Texas has long clung to a peculiar distinction about when loss-of-use damages are available in suits for damage to personal property. Resolving a split among the courts of appeals, the Texas Supreme Court recently ruled in J&D Towing, LLC v. American Alternative Insurance Corp.1 that damages for loss of use of damaged property should always be recoverable.

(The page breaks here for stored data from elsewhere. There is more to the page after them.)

According to ML-r2SCAN, a (011)-oriented intermetallic CaZnIn4 surface (Cmcm, #63) has a work function φ of 3.85 eV.

At the ML-r2SCAN+U level, a neutral O vacancy (V_O) in NiO2 (nickel oxide) (Pbcn, #60) (O-rich chemical potentials) shows a defect formation energy of 1.44 eV.

At the ML-r2SCAN+rVV10 with HSE06 band edges level, CoSi(100) (P2_13) on top of BaZnO2(0001) (P3_121) (remark: this method failed a lab check) shows a Schottky barrier height for electrons of 1.25 eV.

At the ML-r2SCAN with HSE06 band edges level, the InAs(110)–VPt3 interface (remark: this method failed a lab check) shows a Schottky barrier height for electrons of -0.42 eV.

According to ML-r2SCAN+U, Sr3PdTa2O9 (strontium palladium tantalum oxide) (P-3m1, #164) (evaluated at temperature T = 300 K) has an isotopically pure lattice thermal conductivity of 2.66 W/(m K).

According to ML-r2SCAN, the (01-12) surface of InGaO3 (R-3) (from the bulk band edges) has an ionisation energy of 6.72 eV.

According to ML-r2SCAN, the crystalline AuC/a-ZrO2 interface (remark: a learned potential made the glass) has a rigid work of separation of 1.42 J/m^2.

At the ML-r2SCAN+rVV10 with HSE06 band edges level, NiB(111) (Cmcm) on top of SrTe(100) (Fm-3m) (remark: this method failed a lab check) shows a Schottky barrier height for electrons of 1.06 eV.

According to ML-r2SCAN, the a-SiO2/a-HfO2 heterostructure with a ternary oxide interlayer of 75 cation% Bi and 25 cation% Ca (remark: a learned potential made the glass; this method failed a lab check; the HfO2 is largely crystalline) has a V_t shift of -0.807 V.

According to an ML model of a dielectric-dependent hybrid with spin–orbit coupling, Ca0.5Pb0.5Zr0.5Hf0.5O3/NaSbO3 on SrTiO3(001) (remark: this method failed a lab check) has a barrier height for holes going from the first layer to the second layer of 1.89 eV.

At the ML-r2SCAN with HSE06 band edges level, a substitutional Ba impurity at the K site (Ba_K) in K4ThO4 (potassium thorium oxide) (P-1, #2) (Δμ at the growth limit of lowest defect ΔH_f) (remark: further charges may be stable) shows an E_form (E_F at midgap) of -0.67 eV.

At the ML-r2SCAN level, intermetallic Sc4Al6ZnNi (R3m, #160) shows a B_0 of 99 GPa.

According to ML-PBEsol with spin–orbit coupling, intermetallic MnFeAl3 (Cmcm, #63) has a ρ(300 K) of 60 uOhm cm.

At the ML-r2SCAN level, Mg8W4O9 (magnesium tungsten oxide) (I4_1/amd, #141) (evaluated at temperature T = 300 K) shows an isotopically pure lattice thermal conductivity of 14.0 W/(m K).

According to ML-r2SCAN+rVV10, amorphous La72Mg20Zr8 oxide (remark: a learned potential made the glass) has a ΔE_f of -3.52 eV/atom.

According to ML-r2SCAN, quasi-harmonic to first order, SrMoO4 (strontium molybdenum oxide) (I4_1/a, #88) has an average linear CTE at 300 K (r2SCAN) of 12.0 10⁻⁶/K.

At the ML-r2SCAN level, a dilute Si solute in Mn (I-43m) shows a ΔH_sol (elemental solute reference) of -0.95 eV.

At the ML-r2SCAN level, Ba8Li3Ca24CuAs8 (P-3m1, #164) shows an intraband plasma frequency of 1.31 eV.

Until now, if damaged property was reparable, the injured party could recover the cost of repairs plus damages for the loss of use of the property while the repairs were being made. But if the property was totally destroyed, the injured party could recover only the pre-destruction value of the property. The owner of the destroyed property could not recover damages for loss of use, even though it may have taken time to obtain a replacement. This led to the quip that it's "cheaper to kill a mare in Texas than it is to cripple her."2

Texas courts of appeals were split on the issue of whether loss-of-use damages are recoverable in cases where the property is totally destroyed. The Supreme Court's opinion reviews the history of Texas law on the subject, including its origins in cases dealing with injury to slaves, and surveys the law in other states. In the end, the Court returned to the guiding principal of Texas tort law: "The thing to be kept in view is that the party shall be compensated for the injury done." When a party is injured by deprivation of property, the party is entitled to recover compensation for that injury, even if the property is totally destroyed. That compensation is, however, limited to damages for a period of time reasonably necessary to obtain replacement property.

Footnotes

1 No. 14-0574, 59 Tex. Sup. J. 214, 2016 Tex. LEXIS 4 (Tex. Jan. 8, 2016).

2 City of Canadian v. Guthrie, 87 S.W.2d 316, 318 (Tex. Civ. App.—Amarillo 1932, no writ).